OLEDs used in today's displays of smart phones or digital cameras have a bright image with high contrast, but typically only one quarter of the electrical energy is actually converted into light. This ratio can be raised by adding traces of noble metals such as platinum or iridium to the active material, but these elements are rare and very expensive.

OLEDs are made up of organic molecules consisting solely of carbon and hydrogen. An OLED's thin film of the molecules generates light from electricity from the intricate quantum-mechanical nature of charges, which also posses a magnetic moment called "spin." Charges with like spin repel each other and different charges with like spin cannot generate light. Instead, they convert electrical energy into heat.

In conventional OLEDs this loss of energy occurs frequently: three quarters of all charges carry the same spin, effectively lowering the yield of useful light. OLED manufacturers, in order to raise the yield, use expensive noble metals such as platinum or iridium, which allow virtually all of the electrical energy to be converted into light.

"We can also raise the efficiency using a different mechanism," said John Lupton, professor of physics at the University of Regensburg. "Charges can flip the orientation of their spins spontaneously—you just have to wait for long enough for this to occur."
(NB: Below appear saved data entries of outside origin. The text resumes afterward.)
O 0.332 10.335 6.781
O 7.856 2.3 7.171
O 0.109 2.528 7.24
O 5.28 2.561 7.194
O 0.368 5.108 7.168
O 2.628 7.508 7.171
O 5.297 7.737 7.24
O 0.051 7.769 7.194
O 5.555 10.316 7.168
W 1.564 3.659 7.407
W 6.673 3.763 7.408
W 6.751 8.867 7.407
W 1.444 8.971 7.408
O 9.296 0.739 8.964
O 3.805 1.02 8.976
O 4.067 5.947 8.964
O 8.992 6.228 8.976
O 1.916 3.687 9.095
O 6.723 4.072 9.104
O 7.103 8.895 9.095
O 1.494 9.28 9.104
W 4.215 0.994 10.665
W 9.344 1.102 10.664
O 0.459 2.131 10.727
O 5.624 2.179 10.667
O 8.207 2.538 10.728
O 0.05 4.708 10.725
W 9.402 6.202 10.665
W 4.115 6.31 10.664
O 5.646 7.339 10.727
O 0.395 7.387 10.667
O 2.978 7.746 10.728
O 5.237 9.916 10.725
O 3.039 2.491 11.233
O 5.211 4.751 11.222
O 2.626 5.152 11.223
O 8.226 7.699 11.233
O -0.018 9.959 11.222
O 7.813 10.36 11.223
W 1.601 3.622 11.293
W 6.707 3.693 11.293
O 7.883 5.107 11.284
W 6.788 8.83 11.293
W 1.478 8.902 11.293
O 2.654 10.315 11.284
O 4.554 1.029 12.857
O 9.432 1.367 12.868
O 9.741 6.237 12.857
O 4.203 6.575 12.868
O 6.745 3.252 12.973
O 1.206 3.585 12.997
O 1.514 8.462 12.974
O 6.372 8.793 12.982
W 9.442 0.895 14.545
O 3.078 4.699 14.537
W 4.236 6.12 14.547
W 9.329 6.213 14.549
O 8.258 9.898 14.498
W 4.168 0.993 14.579
O 2.723 2.122 14.622
O 8.342 4.66 14.61
O 5.754 5.093 14.609
O 7.879 7.315 14.56
O 3.104 9.879 14.64
O 0.514 10.299 14.63
O 7.967 2.075 15.099
O 5.305 2.506 15.1
W 1.525 3.615 15.12
O 0.506 5.123 15.094
O 2.728 7.274 15.083
O 0.052 7.706 15.079
O 5.703 10.332 15.113
O 0.136 2.45 15.173
W 6.835 3.522 15.165
O 5.308 7.652 15.195
W 1.599 8.716 15.155
W 6.723 8.813 15.161
O 9.382 0.544 16.698
O 4.206 5.752 16.713
O 9.037 6.177 16.715
O 3.954 0.944 16.791
O 7.234 8.771 16.82
O 1.959 3.612 16.852
O 6.887 3.907 16.858
O 1.628 9.023 16.858
W 9.502 0.858 18.394
O 0.12 4.613 18.441
W 4.327 6.097 18.403
W 9.441 6.082 18.399
W 4.358 0.814 18.522
O 0.53 1.994 18.489
O 5.737 2.088 18.502
O 5.769 7.197 18.532
O 5.403 9.775 18.471
O 0.48 7.223 18.575
O 8.372 2.356 18.677
O 3.156 7.521 18.734
O 3.097 2.393 18.916
W 1.734 3.522 18.867
O 2.76 10.163 18.943
O 2.745 5.031 19.004
O 0.095 9.845 18.968
W 6.885 3.485 19.135
O 5.318 4.673 19.077
O 8.017 5.006 19.062
O 8.38 7.556 19.081
W 1.651 8.699 19.128
W 6.927 8.711 19.132
O 7.97 10.255 19.075
O 1.196 3.499 20.654
O 6.878 3.195 20.799
O 1.608 8.492 20.806
O 6.525 8.653 20.769
Cl 4.55 0.917 20.922
H 0.023 1.285 20.89
H 8.74 1.003 21.39
Cl 10.035 5.959 21.379
C 9.789 0.897 21.683
H 9.971 10.25 21.787
Si 0.543 4.196 21.98
H 8.751 3.277 22.343
C 9.716 3.154 22.848
C 10.055 1.66 22.975
Cl 2.103 4.721 23.167
H 0.68 1.52 23.281
H 9.44 1.232 23.77
H 9.602 3.615 23.835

In conventional OLEDs, however, there is not enough time to do this since the electrical energy is not stored for long enough in the molecular architecture. Instead, the molecules give up and simply convert the energy to heat.

In the OLEDs developed for this study, "the molecules can store electrical energy for significantly longer than is conventionally assumed," noted chemistry professor Sigurd Höger of the University of Bonn. "Our molecules can therefore exploit the spontaneous jumps in spin orientation in order to generate light."

The new compounds therefore hold potential to minimize electrical generation of heat in OLEDs without having to resort to any "metal-organic tricks," thereby converting the electrical energy very effectively into light, according to the researchers.

The study was supported by the Volkswagen Foundation, and the German Science Foundation (DFG), with collaborators at the University of Utah and the Massachusetts Institute of Technology. It has been published in Angewandte Chemie.